*EXERCISE*
Using the passage on planning an IRF fabric, answer these questions briefly.
(a) What does an IRF fabric use to uniquely identify and manage its members?
(b) How many IRF ports does each IRF member switch have?
(c) Through which ports can the S5830 switches provide 10-GE IRF connections?

*PASSAGE SHOWN*
──────────────────────────────

Prepare an IRF member ID assignment scheme. An IRF fabric uses member IDs to uniquely identify and
manage its members, and you must assign each IRF member switch a unique member ID.
Planning IRF topology and connections
You can create an IRF fabric in daisy chain topology, or more reliably, ring topology. In ring topology,
the failure of one IRF link does not cause the IRF fabric to split as in daisy chain topology. Rather, the IRF
fabric changes to a daisy chain topology without interrupting network services.
You connect the IRF member switches through IRF ports, the logical interfaces for the connections
between IRF member switches. Each IRF member switch has two IRF ports: IRF-port 1 and IRF-port 2. An
IRF port is activated when you bind a physical port to it.
When connecting IRF member switches, you must connect the physical ports of IRF-port 1 on one switch
to the physical ports of IRF-port 2 on its neighbor switch.
The S5830 switches can provide 10-GE IRF connections through SFP+ ports, and you can bind several
SFP+ ports to an IRF port for increased bandwidth and availability.
NOTE:
Figure 47
show the topologies for an IRF fabric made up of three S5830-52SC switches for
IRF connections. The IRF port connections in the two figures are for illustration only, and more connection
methods are available.

──────────────────────────────

*COLLECTED DATA*
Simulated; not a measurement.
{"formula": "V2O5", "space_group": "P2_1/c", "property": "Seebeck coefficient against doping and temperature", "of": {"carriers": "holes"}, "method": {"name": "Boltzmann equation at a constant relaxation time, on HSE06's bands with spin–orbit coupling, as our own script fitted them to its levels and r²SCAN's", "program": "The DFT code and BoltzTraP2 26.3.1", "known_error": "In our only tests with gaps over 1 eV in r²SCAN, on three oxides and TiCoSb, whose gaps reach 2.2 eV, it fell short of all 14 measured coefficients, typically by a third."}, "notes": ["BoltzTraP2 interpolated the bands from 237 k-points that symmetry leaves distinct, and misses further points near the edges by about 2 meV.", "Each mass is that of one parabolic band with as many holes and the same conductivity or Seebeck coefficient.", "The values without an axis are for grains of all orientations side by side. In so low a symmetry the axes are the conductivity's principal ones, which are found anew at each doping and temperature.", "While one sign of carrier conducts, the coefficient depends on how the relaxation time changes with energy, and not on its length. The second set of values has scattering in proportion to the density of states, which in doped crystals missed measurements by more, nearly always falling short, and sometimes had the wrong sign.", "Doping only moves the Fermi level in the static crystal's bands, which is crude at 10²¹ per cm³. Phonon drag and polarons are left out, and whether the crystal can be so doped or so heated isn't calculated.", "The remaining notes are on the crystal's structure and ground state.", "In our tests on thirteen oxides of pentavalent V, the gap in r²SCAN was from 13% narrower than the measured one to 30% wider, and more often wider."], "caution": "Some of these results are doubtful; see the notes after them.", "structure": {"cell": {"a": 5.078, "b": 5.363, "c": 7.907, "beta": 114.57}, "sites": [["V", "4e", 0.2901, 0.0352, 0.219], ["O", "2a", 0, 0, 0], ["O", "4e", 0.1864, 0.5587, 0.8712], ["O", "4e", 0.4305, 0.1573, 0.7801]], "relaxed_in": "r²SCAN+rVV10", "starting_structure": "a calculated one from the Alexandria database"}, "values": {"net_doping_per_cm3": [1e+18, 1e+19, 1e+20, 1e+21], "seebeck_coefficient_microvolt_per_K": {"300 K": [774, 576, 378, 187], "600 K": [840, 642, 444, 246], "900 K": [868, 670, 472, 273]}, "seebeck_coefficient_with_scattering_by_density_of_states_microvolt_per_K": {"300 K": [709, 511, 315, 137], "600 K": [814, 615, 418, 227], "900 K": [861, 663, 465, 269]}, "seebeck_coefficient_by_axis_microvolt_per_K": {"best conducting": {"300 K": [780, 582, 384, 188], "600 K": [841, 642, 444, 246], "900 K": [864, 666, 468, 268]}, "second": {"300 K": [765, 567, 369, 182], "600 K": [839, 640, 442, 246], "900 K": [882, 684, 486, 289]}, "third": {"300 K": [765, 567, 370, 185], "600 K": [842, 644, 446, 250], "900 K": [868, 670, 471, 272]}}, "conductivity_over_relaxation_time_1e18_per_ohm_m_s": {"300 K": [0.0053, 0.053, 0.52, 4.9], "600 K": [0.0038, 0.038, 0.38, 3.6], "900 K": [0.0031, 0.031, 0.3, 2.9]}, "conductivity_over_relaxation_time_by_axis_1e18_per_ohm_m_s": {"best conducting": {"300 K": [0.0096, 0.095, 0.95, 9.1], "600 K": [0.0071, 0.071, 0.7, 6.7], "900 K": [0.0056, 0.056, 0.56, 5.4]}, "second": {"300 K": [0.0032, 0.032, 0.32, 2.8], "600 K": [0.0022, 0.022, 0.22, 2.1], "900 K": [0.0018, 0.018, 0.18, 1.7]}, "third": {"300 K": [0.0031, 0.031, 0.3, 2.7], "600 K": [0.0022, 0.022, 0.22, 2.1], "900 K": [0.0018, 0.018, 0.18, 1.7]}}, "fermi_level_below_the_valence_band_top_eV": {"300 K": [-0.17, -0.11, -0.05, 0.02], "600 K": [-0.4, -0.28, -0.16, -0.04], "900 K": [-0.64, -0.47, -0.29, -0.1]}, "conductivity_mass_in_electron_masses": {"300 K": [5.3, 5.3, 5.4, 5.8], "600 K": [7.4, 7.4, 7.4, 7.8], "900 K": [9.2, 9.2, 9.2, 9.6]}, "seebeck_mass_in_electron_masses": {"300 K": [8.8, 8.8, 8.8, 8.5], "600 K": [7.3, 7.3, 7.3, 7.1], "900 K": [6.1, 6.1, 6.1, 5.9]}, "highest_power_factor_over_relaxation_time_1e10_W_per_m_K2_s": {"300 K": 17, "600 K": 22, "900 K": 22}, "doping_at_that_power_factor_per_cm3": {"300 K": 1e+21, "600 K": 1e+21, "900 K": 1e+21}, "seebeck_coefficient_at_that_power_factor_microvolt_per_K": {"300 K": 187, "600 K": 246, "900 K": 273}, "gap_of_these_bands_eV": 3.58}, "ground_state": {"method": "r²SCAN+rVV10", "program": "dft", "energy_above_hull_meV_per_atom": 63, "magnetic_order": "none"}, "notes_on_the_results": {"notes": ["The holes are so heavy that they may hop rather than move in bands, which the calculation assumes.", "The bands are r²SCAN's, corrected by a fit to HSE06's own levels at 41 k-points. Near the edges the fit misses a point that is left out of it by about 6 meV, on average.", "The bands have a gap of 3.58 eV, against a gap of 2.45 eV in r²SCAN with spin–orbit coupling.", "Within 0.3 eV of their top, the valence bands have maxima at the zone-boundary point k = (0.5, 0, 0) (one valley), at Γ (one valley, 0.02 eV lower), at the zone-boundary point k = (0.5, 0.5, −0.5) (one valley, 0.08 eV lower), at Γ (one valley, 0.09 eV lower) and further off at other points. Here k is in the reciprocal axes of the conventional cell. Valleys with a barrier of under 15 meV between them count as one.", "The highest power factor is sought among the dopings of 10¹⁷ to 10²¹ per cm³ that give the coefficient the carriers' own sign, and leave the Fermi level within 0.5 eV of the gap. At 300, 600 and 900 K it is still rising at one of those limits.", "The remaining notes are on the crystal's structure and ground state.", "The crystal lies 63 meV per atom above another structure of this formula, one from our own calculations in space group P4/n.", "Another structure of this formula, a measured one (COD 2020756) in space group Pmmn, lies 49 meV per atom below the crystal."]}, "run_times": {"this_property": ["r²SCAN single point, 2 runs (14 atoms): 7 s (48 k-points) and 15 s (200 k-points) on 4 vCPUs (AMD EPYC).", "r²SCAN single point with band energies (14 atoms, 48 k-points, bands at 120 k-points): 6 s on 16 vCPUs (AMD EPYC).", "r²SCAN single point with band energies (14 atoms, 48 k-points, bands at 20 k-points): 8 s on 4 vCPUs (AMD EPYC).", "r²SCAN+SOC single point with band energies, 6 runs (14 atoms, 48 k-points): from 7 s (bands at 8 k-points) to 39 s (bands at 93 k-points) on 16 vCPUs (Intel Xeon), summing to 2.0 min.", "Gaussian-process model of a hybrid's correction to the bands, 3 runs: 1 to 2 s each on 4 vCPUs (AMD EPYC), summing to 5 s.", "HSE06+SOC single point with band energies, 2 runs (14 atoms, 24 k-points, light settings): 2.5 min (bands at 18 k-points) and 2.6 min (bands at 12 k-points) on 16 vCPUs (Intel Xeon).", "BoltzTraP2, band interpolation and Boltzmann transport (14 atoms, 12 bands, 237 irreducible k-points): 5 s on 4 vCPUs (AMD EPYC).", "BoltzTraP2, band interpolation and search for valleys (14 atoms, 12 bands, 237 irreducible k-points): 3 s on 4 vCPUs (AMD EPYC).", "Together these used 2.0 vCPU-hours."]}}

──────────────────────────────

*RESULT BELOW*
(a) Member IDs.
(b) Two.
(c) SFP+ ports.